Intellectual = Incongruity + Word Play: a facts and ideas person, someone who likes to deal perceptively with reality, facts, words, and ideas.

It should be noted that these six rubrics were established entirely on the basis of the underlying values of the humor forms prior to any application of humor analysis to literature.

Thus returning to Shakespeare’s 1 Henry IV, the predominance of Gotcha and Word Play give the play an Advocate humor personality.  The play, of course, is full of advocacy. Falstaff is constantly advocating—for himself, for a place in court, for his life style, and for his lovability. The prince and Shakespeare advocate to the king and to all of England that Hal is indeed qualified to ascend to the throne and that his carousing with low life is excusable and perhaps even commendable. The argument is twice rehearsed between Hal and Falstaff, then delivered in a third form before the throne, and then acted out on the battlefield by Hal’s slaying of Hotspur, who himself has been advocating that Hal is not fit to be dogcatcher, let alone king.

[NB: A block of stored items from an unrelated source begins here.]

Relaxed crystal structures

BiCl3 (P21/c), relaxed in r2SCAN+D4:
{"group": "P2_1/c", "cell": {"a": 6.333, "b": 8.707, "c": 8.06, "beta": 108.76}, "sites": [["Bi", "4e", 0.0263, 0.2229, 0.1678], ["Cl", "4e", 0.2108, 0.5603, 0.6797], ["Cl", "4e", 0.2114, 0.5671, 0.1805], ["Cl", "4e", 0.337, 0.2517, 0.9647]]}

BiCl3 (R-3), relaxed in r2SCAN+D4:
{"group": "R-3", "cell": {"a": 6.975, "c": 18.063}, "sites": [["Bi", "6c", 0, 0, 0.1665], ["Cl", "18f", 0.3394, 0.317, 0.0818]]}

BiCl3 (Cmc21), relaxed in r2SCAN+D4:
{"group": "Cmc2_1", "cell": {"a": 3.984, "b": 12.06, "c": 8.846}, "sites": [["Bi", "4a", 0, 0.232, 0], ["Cl", "4a", 0, 0.1426, 0.3649], ["Cl", "4a", 0, 0.1446, 0.7347], ["Cl", "4a", 0, 0.4181, 0.5468]]}

BiCl3 (P-1), relaxed in r2SCAN+D4:
{"group": "P-1", "cell": {"a": 8.309, "b": 8.948, "c": 7.984, "alpha": 90.07, "beta": 119.19, "gamma": 65.94}, "sites": [["Bi", "2i", 0.0079, 0.2099, 0.1672], ["Bi", "2i", 0.0072, 0.2844, 0.6668], ["Cl", "2i", 0.2, 0.4794, 0.7356], ["Cl", "2i", 0.1976, 0.8698, 0.2345], ["Cl", "2i", 0.2181, 0.4915, 0.2309], ["Cl", "2i", 0.2143, 0.8447, 0.7276], ["Cl", "2i", 0.2952, 0.137, 0.0298], ["Cl", "2i", 0.296, 0.142, 0.5295]]}

BiCl3 (Pca21), relaxed in r2SCAN+D4:
{"group": "Pca2_1", "cell": {"a": 10.173, "b": 6.435, "c": 7.065}, "sites": [["Bi", "4a", 0.3833, 0.0482, 0.041], ["Cl", "4a", 0.1768, 0.2398, 0.156], ["Cl", "4a", 0.015, 0.7126, 0.2537], ["Cl", "4a", 0.3512, 0.7984, 0.321]]}

BiCl3 (P21/c), relaxed in r2SCAN+D4:
{"group": "P2_1/c", "cell": {"a": 6.467, "b": 7.585, "c": 9.742, "beta": 93.95}, "sites": [["Bi", "4e", -0.0034, 0.7671, 0.2915], ["Cl", "4e", 0.2961, 0.0047, 0.268], ["Cl", "4e", 0.794, 0.9251, 0.0908], ["Cl", "4e", 0.8125, 0.1106, 0.3995]]}

BiBrCl2 (P21/c), relaxed in r2SCAN+D4:
{"group": "P2_1/c", "cell": {"a": 6.543, "b": 8.841, "c": 8.196, "beta": 108.44}, "sites": [["Bi", "4e", 0.0315, 0.2154, 0.1691], ["Cl", "4e", 0.2, 0.5616, 0.6769], ["Cl", "4e", 0.2002, 0.5702, 0.1776], ["Br", "4e", 0.3554, 0.2522, 0.9705]]}
Relaxed structures: CrPAs

One point defect at a time was put into CrPAs: Cr vacancy; As vacancy; P-on-As antisite. The perfect cell has 36 atoms. Its lattice was held, and the atoms relaxed.

A neutral P-on-As antisite in CrPAs (C2/m), 36-atom cell, relaxed in PBEsol:
36
Lattice="0.6648 4.6133 6.1903 0.6648 -4.6133 6.1903 8.4269 0 -0.0626" pbc="T T T"
P 1.123 0 0.165
Cr 5.999 0 1.748
As 7.848 -1.532 2.333
As 7.848 1.532 2.333
P 3.603 0 2.423
As 5.441 -1.525 3.75
As 5.441 1.525 3.75
As 1.244 0 3.789
Cr 7.262 -3.073 4.36
Cr 3.055 -1.522 4.378
Cr 7.264 0 4.36
Cr 3.055 1.522 4.378
Cr 7.262 3.073 4.36
P 3.762 -3.081 5.988
P 7.977 -1.541 5.959
P 3.764 0 5.992
P 7.977 1.541 5.959
P 3.762 3.081 5.988
P 5.988 -3.077 6.328
P 6.002 0 6.325
P 5.988 3.077 6.328
P 1.795 -1.543 6.361
P 1.795 1.543 6.361
Cr 6.708 -1.54 7.925
Cr 6.708 1.54 7.925
Cr 2.52 -3.104 7.965
Cr 2.498 0 7.958
Cr 2.52 3.104 7.965
As 4.308 -1.547 8.547
As 8.52 0 8.521
As 4.308 1.547 8.547
As 1.908 -1.542 9.985
As 6.118 0 9.951
As 1.908 1.542 9.985
Cr 3.714 0 10.576
P 8.629 0 12.154

Relaxed structures: ScAgTe2O8

Films of ScAgTe2O8 with (010) faces were cut to different thicknesses. Each has the bulk's composition, and bare surfaces. Indices refer to the conventional cell of the ordered crystal (Cmmm). The in-plane lattice was held at the bulk's, and all atoms relaxed.

ScAgTe2O8 (Cmmm), relaxed in PBEsol (VASP):
{"group": "Cmmm", "cell": {"a": 6.746, "b": 7.15, "c": 6.261}, "sites": [["Ag", "2a", 0, 0, 0], ["O", "4i", 0, 0.3233, 0], ["O", "4j", 0, 0.3115, 0.5], ["O", "8o", 0.219, 0, 0.2677], ["Sc", "2d", 0, 0, 0.5], ["Te", "4l", 0, 0.5, 0.2507]]}

The (010) surface of ScAgTe2O8 (Cmmm), 3.6 Å film, relaxed in r2SCAN (VASP):
12
Lattice="6.2164 0 0 0 6.7679 0 0 0 15.6959" pbc="T T F"
O 0 0 6.603
O 3.108 0 6.557
Te 1.577 0 7.848
Te 4.639 0 7.848
O 1.694 1.912 7.848
O 4.522 1.912 7.848
Ag 0 3.384 7.848
Sc 3.108 3.384 7.848
O 1.694 4.856 7.848
O 4.522 4.856 7.848
O 0 0 9.093
O 3.108 0 9.139

The (010) surface of ScAgTe2O8 (Cmmm), 3.6 Å film, relaxed in PBEsol (VASP):
12
Lattice="6.261 0 0 0 6.7464 0 0 0 15.6959" pbc="T T F"
O 3.13 0 6.549
O 0 0 6.586
Te 1.582 0 7.848
Te 4.679 0 7.848
O 1.687 1.951 7.848
O 4.574 1.951 7.848
Ag 0 3.373 7.848
Sc 3.13 3.373 7.848
O 1.687 4.796 7.848
O 4.574 4.796 7.848
O 0 0 9.11
O 3.13 0 9.147

The (010) surface of ScAgTe2O8 (Cmmm), 7.1 Å film, relaxed in r2SCAN (VASP):
24
Lattice="6.2164 0 0 0 6.7679 0 0 0 19.2707" pbc="T T F"
O 0 0 6.45
O 3.108 0 6.468
Te 1.553 0 7.687
Te 4.664 0 7.687
O 1.687 1.883 7.759
O 4.529 1.883 7.759
Ag 0 3.384 7.798
O 1.687 4.885 7.759
O 4.529 4.885 7.759
Sc 3.108 3.384 8.114
O 0 0 8.956
O 3.108 0 9.099
O 3.108 3.384 10.172
O 0 3.384 10.315
Sc 3.108 0 11.156
Ag 0 0 11.473
O 1.687 1.501 11.512
O 4.529 1.501 11.512
O 1.687 5.267 11.512
O 4.529 5.267 11.512
Te 1.553 3.384 11.584
Te 4.664 3.384 11.584
O 0 3.384 12.821
O 3.108 3.384 12.803

The (010) surface of ScAgTe2O8 (Cmmm), 7.1 Å film, relaxed in PBEsol (VASP):
24
Lattice="6.261 0 0 0 6.7464 0 0 0 19.2707" pbc="T T F"
O 0 0 6.425
O 3.13 0 6.444
Te 1.562 0 7.676
Te 4.699 0 7.676
O 1.686 1.916 7.752
O 4.575 1.916 7.752
Ag 0 3.373 7.846
O 1.686 4.83 7.752
O 4.575 4.83 7.752
Sc 3.13 3.373 8.127
O 0 0 8.967
O 3.13 0 9.098
O 3.13 3.373 10.172
O 0 3.373 10.304
Sc 3.13 0 11.144
Ag 0 0 11.424
O 1.686 1.457 11.518
O 4.575 1.457 11.518
O 1.686 5.29 11.518
O 4.575 5.29 11.518
Te 1.562 3.373 11.594
Te 4.699 3.373 11.594
O 0 3.373 12.845
O 3.13 3.373 12.827

The (010) surface of ScAgTe2O8 (Cmmm), 10.7 Å film, relaxed in r2SCAN (VASP):
36
Lattice="6.2164 0 0 0 6.7679 0 0 0 22.8455" pbc="T T F"
O 0 0 6.537
O 3.108 0 6.538
Ag 0 3.384 7.427
Te 1.564 0 7.773
Te 4.652 0 7.773
O 1.677 1.89 7.795
O 4.539 1.89 7.795
O 1.677 4.878 7.795
O 4.539 4.878 7.795
Sc 3.108 3.384 8.055
O 0 0 9.035
O 3.108 0 9.172
O 3.108 3.384 10.115
O 0 3.384 10.161
Ag 0 0 11.423
Sc 3.108 0 11.423
O 1.676 1.531 11.423
O 4.54 1.531 11.423
Te 1.523 3.384 11.423
Te 4.693 3.384 11.423
O 1.676 5.237 11.423
O 4.54 5.237 11.423
O 0 3.384 12.685
O 3.108 3.384 12.731
O 3.108 0 13.674
O 0 0 13.811
Sc 3.108 3.384 14.791
Te 1.564 0 15.073
Te 4.652 0 15.073
O 1.677 1.89 15.05
O 4.539 1.89 15.05
O 1.677 4.878 15.05
O 4.539 4.878 15.05
Ag 0 3.384 15.419
O 0 0 16.308
O 3.108 0 16.307

The (010) surface of ScAgTe2O8 (Cmmm), 10.7 Å film, relaxed in PBEsol (VASP):
36
Lattice="6.261 0 0 0 6.7464 0 0 0 22.8455" pbc="T T F"
O 0 0 6.527
O 3.13 0 6.523
Ag 0 3.373 7.643
Te 1.574 0 7.77
Te 4.687 0 7.77
O 1.679 1.924 7.777
O 4.582 1.924 7.777
O 1.679 4.822 7.777
O 4.582 4.822 7.777
Sc 3.13 3.373 8.05
O 0 0 9.064
O 3.13 0 9.18
O 0 3.373 10.148
O 3.13 3.373 10.099
Ag 0 0 11.423
Sc 3.13 0 11.423
O 1.676 1.49 11.423
O 4.585 1.49 11.423
Te 1.538 3.373 11.423
Te 4.723 3.373 11.423
O 1.676 5.256 11.423
O 4.585 5.256 11.423
O 0 3.373 12.698
O 3.13 3.373 12.746
O 3.13 0 13.665
O 0 0 13.781
Sc 3.13 3.373 14.795
Te 1.574 0 15.076
Te 4.687 0 15.076
O 1.679 1.924 15.069
O 4.582 1.924 15.069
O 1.679 4.822 15.069
O 4.582 4.822 15.069
Ag 0 3.373 15.202
O 0 0 16.319
O 3.13 0 16.323

Relaxed surfaces of CsBrNa8 (P4mm)

Miller indices refer to the conventional cell with roughly a = 4.1 Å, c = 22.3 Å. A slab's termination, or an adsorbate's site, needn't be the most stable one. Unless it was free, the lattice is the bulk crystal's, which may come from another functional.

A (001) slab (2 Br, 2 Cs and 16 Na atoms), relaxed in r2SCAN+rVV10 with the first 12 atoms held:
20
Lattice="5.8656 0 0 0 5.8656 0 0 0 38.8849" pbc="T T F"
Na 2.933 0 14.407
Na 0 2.933 14.407
Na 0 0 16.454
Na 2.933 2.933 16.454
Na 2.933 0 18.62
Na 0 2.933 18.62
Na 0 0 20.74
Na 2.933 2.933 20.74
Na 2.933 0 22.861
Na 0 2.933 22.861
Na 0 0 25.004
Na 2.933 2.933 25.004
Cs 0 0 8.668
Br 2.933 0 10.875
Br 0 2.933 10.875
Na 2.933 2.933 11.663
Na 0 0 12.331
Na 2.933 0 27.192
Na 0 2.933 27.192
Cs 2.933 2.933 30.557

A (001) slab (1 Br, 1 Cs and 8 Na atoms), relaxed in r2SCAN+rVV10 with the first 4 atoms held:
10
Lattice="4.1476 0 0 0 4.1476 0 0 0 35.3407" pbc="T T F"
Na 2.074 2.074 14.407
Na 0 0 16.454
Na 2.074 2.074 18.62
Na 0 0 20.74
Cs 0 0 8.072
Br 2.074 2.074 10.095
Na 0 0 12.085
Na 2.074 2.074 22.882
Na 0 0 25.027
Na 2.074 2.074 27.237
Relaxed crystal structures

HfTiN (P-3m1), relaxed in r2SCAN:
{"group": "P-3m1", "cell": {"a": 3.117, "c": 9.965}, "sites": [["Hf", "2d", "1/3", "2/3", 0.1316], ["N", "2c", 0, 0, 0.2668], ["Ti", "2d", "1/3", "2/3", 0.6224]]}
Relaxed structures: Zr2Fe3Ga

In Zr2Fe3Ga, one Ga atom in 6 was replaced by Zn or Sn. All runs used one cell of 36 atoms, in which the atoms and the lattice relaxed.

Zr2Fe3Ga (P63/mmc), spin-polarized, relaxed in PBEsol:
{"group": "P6_3/mmc", "cell": {"a": 4.951, "c": 8.052}, "sites": [["Fe", "6h", 0.1729, 0.3459, 0.25], ["Ga", "2a", 0, 0, 0], ["Zr", "4f", "1/3", "2/3", 0.5661]]}

Zn substituting for Ga in Zr2Fe3Ga (P63/mmc), 1 in 6, spin-polarized, relaxed in PBEsol:
{"group": "P-31m", "cell": {"a": 8.568, "c": 8.053}, "sites": [["Fe", "6k", 0, 0.1722, 0.2495], ["Fe", "12l", 0.1602, 0.4936, 0.2501], ["Ga", "1a", 0, 0, 0], ["Ga", "2c", "1/3", "2/3", 0], ["Ga", "2d", "1/3", "2/3", 0.5], ["Zn", "1b", 0, 0, 0.5], ["Zr", "6k", 0, 0.3329, 0.5659], ["Zr", "6k", 0, 0.3336, 0.9337]]}

Sn substituting for Ga in Zr2Fe3Ga (P63/mmc), 1 in 6, spin-polarized, relaxed in PBEsol:
{"group": "P-31m", "cell": {"a": 8.614, "c": 8.1}, "sites": [["Fe", "6k", 0, 0.1778, 0.2432], ["Fe", "12l", 0.1607, 0.4948, 0.2498], ["Ga", "1a", 0, 0, 0], ["Ga", "2c", "1/3", "2/3", 0], ["Ga", "2d", "1/3", "2/3", 0.5], ["Sn", "1b", 0, 0, 0.5], ["Zr", "6k", 0, 0.3335, 0.9344], ["Zr", "6k", 0, 0.3376, 0.5679]]}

So we should be easily comfortable with the conclusion that the play has an Advocate humor personality.  But the latter conclusion is based entirely on humor analysis without regard to plot elements.

On the other hand, Comedy of Errors, which is dominated by opposite humors, Incongruity and Sympathetic Pain, has a Reconciler personality. Now, it can be argued that all or almost all comedy has some sort of reconciliation. But not all comedy presents us with as many rendings, alienations, misunderstandings, and miscarriages of justice so badly in need of reconciliation as does Comedy of Errors.

The purpose of this essay is not to insist on a particular humor analysis of Shakespeare (for a more  developed discussion, see  “The Irrepressibly Complex Falstaff: A Humor Structure Analysis of Falstaff in Shakespeare’s Henry IV, Part I” (http://www.itchs.org/December%20Comedy/DC%20ch%2012%20.htm)), but rather  to illustrate that it is possible to identify dominant types of Humor of the Mind in a dramatic work and thereby to assign a humor personality to the work and  to propose that humor analysis can be further useful in considering the implications of that assignment for our understanding of the play as well as of the roll of humor as one of the elements that makes up the whole of the work.

Humor analysis is not always cut-and dried, and in fact frequently cases can be made for more than one humor personality, depending on the reading of the work.  Rather than casting doubts on the validity of humor analysis, such contentions raise awareness of the complexity of the work.

For example, in an analysis of Don Quixote, Paul and Elizabeth Grawe argued that the dominant Humor-of-the-Mind form was Incongruity—consistent with critical acclaim—but that arguments could be made for both Gotcha and Sympathetic Pain as the second most prevalent humor form (http://www.itchs.org/HQN%205.1.htm).  Gotcha would evoke a sense of justice, Sympathetic pain a sense of compassion. In terms of humor personality, Incongruity combined with Gotcha would give the work a Crusader personality while Incongruity combined with Sympathetic Pain would give the work a Reconciler personality. The elucidation of this split humor personality allows us to reconsider the centuries-old critical divisions over Don Quixote in a new light.

While many respected works can be analyzed as having two dominant types of Humor of the Mind, this type of analysis can also be a jump-off point.  What if all four types seem equally represented?  Or if only one type can be argued to be dominant?  What if the dominant forms of humor are not Humor of the Mind but something else, for example humor of the body or vitalist humor á là Henri Bergson or Suzanne Langer or irony or satire or wit? From the foundation of Humor-of-the-Mind analysis, we are positioned to investigate the workings of any number of humor forms and the textures they create.

Recognizing that humor comes in many distinct forms and sub-forms allows us to move beyond a superficial notion of humor’s role in literature as providing comic relief, a light tone, frivolity, or the “hilarity” so oft-claimed on film jacket blurbs toward a penetrating, insightful, sensitive analysis of how any number of distinct humor forms may weave their way into a work, evoking different values and creating a wide variety of textures.